**TASK DIRECTIONS:** Every line of the material must come back exactly as given.

··· GIVEN MATERIAL

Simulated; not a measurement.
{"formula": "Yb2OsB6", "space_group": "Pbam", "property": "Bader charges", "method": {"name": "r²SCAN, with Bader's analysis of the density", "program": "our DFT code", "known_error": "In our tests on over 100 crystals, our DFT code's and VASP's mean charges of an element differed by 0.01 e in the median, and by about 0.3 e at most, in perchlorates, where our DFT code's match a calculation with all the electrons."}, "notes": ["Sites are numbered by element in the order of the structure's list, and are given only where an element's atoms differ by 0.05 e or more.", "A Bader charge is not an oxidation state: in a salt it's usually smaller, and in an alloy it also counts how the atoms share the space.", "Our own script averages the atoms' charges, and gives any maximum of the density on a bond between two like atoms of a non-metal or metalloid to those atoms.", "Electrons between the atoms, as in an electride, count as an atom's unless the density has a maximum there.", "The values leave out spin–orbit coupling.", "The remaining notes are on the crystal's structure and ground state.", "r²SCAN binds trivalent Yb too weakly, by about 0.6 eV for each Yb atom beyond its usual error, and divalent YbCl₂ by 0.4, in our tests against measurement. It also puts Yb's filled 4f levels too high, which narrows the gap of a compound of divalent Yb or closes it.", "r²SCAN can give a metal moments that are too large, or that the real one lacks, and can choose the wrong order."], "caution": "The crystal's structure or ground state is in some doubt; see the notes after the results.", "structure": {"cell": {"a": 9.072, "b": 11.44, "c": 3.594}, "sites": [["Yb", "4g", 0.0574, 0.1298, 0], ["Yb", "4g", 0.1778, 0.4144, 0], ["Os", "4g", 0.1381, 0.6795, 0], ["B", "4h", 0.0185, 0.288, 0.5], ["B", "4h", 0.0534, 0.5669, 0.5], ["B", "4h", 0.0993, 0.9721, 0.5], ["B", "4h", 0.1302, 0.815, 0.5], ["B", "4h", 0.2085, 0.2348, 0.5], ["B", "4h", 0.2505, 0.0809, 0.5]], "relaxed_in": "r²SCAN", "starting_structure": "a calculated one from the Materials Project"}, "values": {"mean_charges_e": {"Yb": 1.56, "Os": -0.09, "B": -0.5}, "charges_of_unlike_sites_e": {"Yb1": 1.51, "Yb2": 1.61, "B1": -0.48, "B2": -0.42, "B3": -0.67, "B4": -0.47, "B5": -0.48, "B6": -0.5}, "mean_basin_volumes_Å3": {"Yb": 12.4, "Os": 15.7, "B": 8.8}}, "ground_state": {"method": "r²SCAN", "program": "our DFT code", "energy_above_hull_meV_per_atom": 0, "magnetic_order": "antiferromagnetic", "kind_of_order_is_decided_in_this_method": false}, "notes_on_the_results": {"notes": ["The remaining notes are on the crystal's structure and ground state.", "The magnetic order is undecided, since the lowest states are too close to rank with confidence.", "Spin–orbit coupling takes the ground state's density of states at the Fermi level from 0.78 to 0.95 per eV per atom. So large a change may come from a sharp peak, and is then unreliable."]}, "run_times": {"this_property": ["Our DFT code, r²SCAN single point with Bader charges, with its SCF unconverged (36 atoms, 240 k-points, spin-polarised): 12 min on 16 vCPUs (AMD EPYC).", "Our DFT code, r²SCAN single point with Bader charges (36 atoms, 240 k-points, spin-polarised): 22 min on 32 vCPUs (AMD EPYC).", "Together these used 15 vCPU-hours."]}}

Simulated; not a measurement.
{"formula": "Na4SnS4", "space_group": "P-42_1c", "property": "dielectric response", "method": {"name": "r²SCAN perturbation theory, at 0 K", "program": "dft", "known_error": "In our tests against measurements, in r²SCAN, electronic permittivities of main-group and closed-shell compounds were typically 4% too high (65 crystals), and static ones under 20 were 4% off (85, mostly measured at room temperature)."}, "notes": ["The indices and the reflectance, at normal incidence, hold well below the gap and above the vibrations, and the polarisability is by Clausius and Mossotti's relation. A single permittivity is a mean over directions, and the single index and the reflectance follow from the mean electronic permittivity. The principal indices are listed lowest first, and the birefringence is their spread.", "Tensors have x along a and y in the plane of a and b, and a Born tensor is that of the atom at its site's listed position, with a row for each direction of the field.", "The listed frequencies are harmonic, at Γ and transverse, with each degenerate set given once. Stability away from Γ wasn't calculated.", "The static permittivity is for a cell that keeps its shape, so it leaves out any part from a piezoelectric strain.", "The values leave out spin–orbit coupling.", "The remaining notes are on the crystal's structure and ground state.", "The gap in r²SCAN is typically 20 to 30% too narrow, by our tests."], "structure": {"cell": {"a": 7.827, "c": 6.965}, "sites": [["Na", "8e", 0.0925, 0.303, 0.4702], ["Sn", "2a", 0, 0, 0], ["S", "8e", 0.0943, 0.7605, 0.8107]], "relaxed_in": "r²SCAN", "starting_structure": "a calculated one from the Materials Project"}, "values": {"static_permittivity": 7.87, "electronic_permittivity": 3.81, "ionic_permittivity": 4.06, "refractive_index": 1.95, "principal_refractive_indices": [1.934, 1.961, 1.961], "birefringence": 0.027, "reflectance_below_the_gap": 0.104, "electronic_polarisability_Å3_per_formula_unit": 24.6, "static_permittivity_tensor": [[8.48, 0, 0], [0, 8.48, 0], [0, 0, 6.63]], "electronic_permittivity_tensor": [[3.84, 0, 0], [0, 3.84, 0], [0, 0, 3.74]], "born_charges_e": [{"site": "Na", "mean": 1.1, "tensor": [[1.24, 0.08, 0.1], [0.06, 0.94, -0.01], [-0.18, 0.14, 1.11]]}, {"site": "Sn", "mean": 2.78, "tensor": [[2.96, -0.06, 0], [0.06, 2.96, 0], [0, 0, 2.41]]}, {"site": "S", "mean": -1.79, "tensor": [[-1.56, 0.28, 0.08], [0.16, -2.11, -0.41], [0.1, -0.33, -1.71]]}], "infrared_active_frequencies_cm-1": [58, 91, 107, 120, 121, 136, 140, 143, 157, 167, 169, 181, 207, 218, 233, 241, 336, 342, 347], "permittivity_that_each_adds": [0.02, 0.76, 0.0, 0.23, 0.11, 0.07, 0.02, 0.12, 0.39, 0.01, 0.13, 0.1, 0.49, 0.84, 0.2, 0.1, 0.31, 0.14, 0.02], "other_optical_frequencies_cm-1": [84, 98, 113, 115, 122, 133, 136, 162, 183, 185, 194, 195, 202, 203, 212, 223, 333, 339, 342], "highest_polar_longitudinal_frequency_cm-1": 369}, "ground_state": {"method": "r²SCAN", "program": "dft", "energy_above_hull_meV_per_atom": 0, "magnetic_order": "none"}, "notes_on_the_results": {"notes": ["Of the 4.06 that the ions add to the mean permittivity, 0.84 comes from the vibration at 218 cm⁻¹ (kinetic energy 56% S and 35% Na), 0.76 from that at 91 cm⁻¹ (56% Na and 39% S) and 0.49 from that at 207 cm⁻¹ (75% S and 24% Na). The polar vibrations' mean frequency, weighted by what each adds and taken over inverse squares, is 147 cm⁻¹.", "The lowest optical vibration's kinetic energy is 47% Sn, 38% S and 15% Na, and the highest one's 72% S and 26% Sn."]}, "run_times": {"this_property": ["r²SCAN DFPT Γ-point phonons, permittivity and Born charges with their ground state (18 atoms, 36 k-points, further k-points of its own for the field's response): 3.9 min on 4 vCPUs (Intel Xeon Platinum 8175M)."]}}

······

**PROBLEM SOLUTION:**
Simulated; not a measurement.
{"formula": "Yb2OsB6", "space_group": "Pbam", "property": "Bader charges", "method": {"name": "r²SCAN, with Bader's analysis of the density", "program": "our DFT code", "known_error": "In our tests on over 100 crystals, our DFT code's and VASP's mean charges of an element differed by 0.01 e in the median, and by about 0.3 e at most, in perchlorates, where our DFT code's match a calculation with all the electrons."}, "notes": ["Sites are numbered by element in the order of the structure's list, and are given only where an element's atoms differ by 0.05 e or more.", "A Bader charge is not an oxidation state: in a salt it's usually smaller, and in an alloy it also counts how the atoms share the space.", "Our own script averages the atoms' charges, and gives any maximum of the density on a bond between two like atoms of a non-metal or metalloid to those atoms.", "Electrons between the atoms, as in an electride, count as an atom's unless the density has a maximum there.", "The values leave out spin–orbit coupling.", "The remaining notes are on the crystal's structure and ground state.", "r²SCAN binds trivalent Yb too weakly, by about 0.6 eV for each Yb atom beyond its usual error, and divalent YbCl₂ by 0.4, in our tests against measurement. It also puts Yb's filled 4f levels too high, which narrows the gap of a compound of divalent Yb or closes it.", "r²SCAN can give a metal moments that are too large, or that the real one lacks, and can choose the wrong order."], "caution": "The crystal's structure or ground state is in some doubt; see the notes after the results.", "structure": {"cell": {"a": 9.072, "b": 11.44, "c": 3.594}, "sites": [["Yb", "4g", 0.0574, 0.1298, 0], ["Yb", "4g", 0.1778, 0.4144, 0], ["Os", "4g", 0.1381, 0.6795, 0], ["B", "4h", 0.0185, 0.288, 0.5], ["B", "4h", 0.0534, 0.5669, 0.5], ["B", "4h", 0.0993, 0.9721, 0.5], ["B", "4h", 0.1302, 0.815, 0.5], ["B", "4h", 0.2085, 0.2348, 0.5], ["B", "4h", 0.2505, 0.0809, 0.5]], "relaxed_in": "r²SCAN", "starting_structure": "a calculated one from the Materials Project"}, "values": {"mean_charges_e": {"Yb": 1.56, "Os": -0.09, "B": -0.5}, "charges_of_unlike_sites_e": {"Yb1": 1.51, "Yb2": 1.61, "B1": -0.48, "B2": -0.42, "B3": -0.67, "B4": -0.47, "B5": -0.48, "B6": -0.5}, "mean_basin_volumes_Å3": {"Yb": 12.4, "Os": 15.7, "B": 8.8}}, "ground_state": {"method": "r²SCAN", "program": "our DFT code", "energy_above_hull_meV_per_atom": 0, "magnetic_order": "antiferromagnetic", "kind_of_order_is_decided_in_this_method": false}, "notes_on_the_results": {"notes": ["The remaining notes are on the crystal's structure and ground state.", "The magnetic order is undecided, since the lowest states are too close to rank with confidence.", "Spin–orbit coupling takes the ground state's density of states at the Fermi level from 0.78 to 0.95 per eV per atom. So large a change may come from a sharp peak, and is then unreliable."]}, "run_times": {"this_property": ["Our DFT code, r²SCAN single point with Bader charges, with its SCF unconverged (36 atoms, 240 k-points, spin-polarised): 12 min on 16 vCPUs (AMD EPYC).", "Our DFT code, r²SCAN single point with Bader charges (36 atoms, 240 k-points, spin-polarised): 22 min on 32 vCPUs (AMD EPYC).", "Together these used 15 vCPU-hours."]}}

Simulated; not a measurement.
{"formula": "Na4SnS4", "space_group": "P-42_1c", "property": "dielectric response", "method": {"name": "r²SCAN perturbation theory, at 0 K", "program": "dft", "known_error": "In our tests against measurements, in r²SCAN, electronic permittivities of main-group and closed-shell compounds were typically 4% too high (65 crystals), and static ones under 20 were 4% off (85, mostly measured at room temperature)."}, "notes": ["The indices and the reflectance, at normal incidence, hold well below the gap and above the vibrations, and the polarisability is by Clausius and Mossotti's relation. A single permittivity is a mean over directions, and the single index and the reflectance follow from the mean electronic permittivity. The principal indices are listed lowest first, and the birefringence is their spread.", "Tensors have x along a and y in the plane of a and b, and a Born tensor is that of the atom at its site's listed position, with a row for each direction of the field.", "The listed frequencies are harmonic, at Γ and transverse, with each degenerate set given once. Stability away from Γ wasn't calculated.", "The static permittivity is for a cell that keeps its shape, so it leaves out any part from a piezoelectric strain.", "The values leave out spin–orbit coupling.", "The remaining notes are on the crystal's structure and ground state.", "The gap in r²SCAN is typically 20 to 30% too narrow, by our tests."], "structure": {"cell": {"a": 7.827, "c": 6.965}, "sites": [["Na", "8e", 0.0925, 0.303, 0.4702], ["Sn", "2a", 0, 0, 0], ["S", "8e", 0.0943, 0.7605, 0.8107]], "relaxed_in": "r²SCAN", "starting_structure": "a calculated one from the Materials Project"}, "values": {"static_permittivity": 7.87, "electronic_permittivity": 3.81, "ionic_permittivity": 4.06, "refractive_index": 1.95, "principal_refractive_indices": [1.934, 1.961, 1.961], "birefringence": 0.027, "reflectance_below_the_gap": 0.104, "electronic_polarisability_Å3_per_formula_unit": 24.6, "static_permittivity_tensor": [[8.48, 0, 0], [0, 8.48, 0], [0, 0, 6.63]], "electronic_permittivity_tensor": [[3.84, 0, 0], [0, 3.84, 0], [0, 0, 3.74]], "born_charges_e": [{"site": "Na", "mean": 1.1, "tensor": [[1.24, 0.08, 0.1], [0.06, 0.94, -0.01], [-0.18, 0.14, 1.11]]}, {"site": "Sn", "mean": 2.78, "tensor": [[2.96, -0.06, 0], [0.06, 2.96, 0], [0, 0, 2.41]]}, {"site": "S", "mean": -1.79, "tensor": [[-1.56, 0.28, 0.08], [0.16, -2.11, -0.41], [0.1, -0.33, -1.71]]}], "infrared_active_frequencies_cm-1": [58, 91, 107, 120, 121, 136, 140, 143, 157, 167, 169, 181, 207, 218, 233, 241, 336, 342, 347], "permittivity_that_each_adds": [0.02, 0.76, 0.0, 0.23, 0.11, 0.07, 0.02, 0.12, 0.39, 0.01, 0.13, 0.1, 0.49, 0.84, 0.2, 0.1, 0.31, 0.14, 0.02], "other_optical_frequencies_cm-1": [84, 98, 113, 115, 122, 133, 136, 162, 183, 185, 194, 195, 202, 203, 212, 223, 333, 339, 342], "highest_polar_longitudinal_frequency_cm-1": 369}, "ground_state": {"method": "r²SCAN", "program": "dft", "energy_above_hull_meV_per_atom": 0, "magnetic_order": "none"}, "notes_on_the_results": {"notes": ["Of the 4.06 that the ions add to the mean permittivity, 0.84 comes from the vibration at 218 cm⁻¹ (kinetic energy 56% S and 35% Na), 0.76 from that at 91 cm⁻¹ (56% Na and 39% S) and 0.49 from that at 207 cm⁻¹ (75% S and 24% Na). The polar vibrations' mean frequency, weighted by what each adds and taken over inverse squares, is 147 cm⁻¹.", "The lowest optical vibration's kinetic energy is 47% Sn, 38% S and 15% Na, and the highest one's 72% S and 26% Sn."]}, "run_times": {"this_property": ["r²SCAN DFPT Γ-point phonons, permittivity and Born charges with their ground state (18 atoms, 36 k-points, further k-points of its own for the field's response): 3.9 min on 4 vCPUs (Intel Xeon Platinum 8175M)."]}}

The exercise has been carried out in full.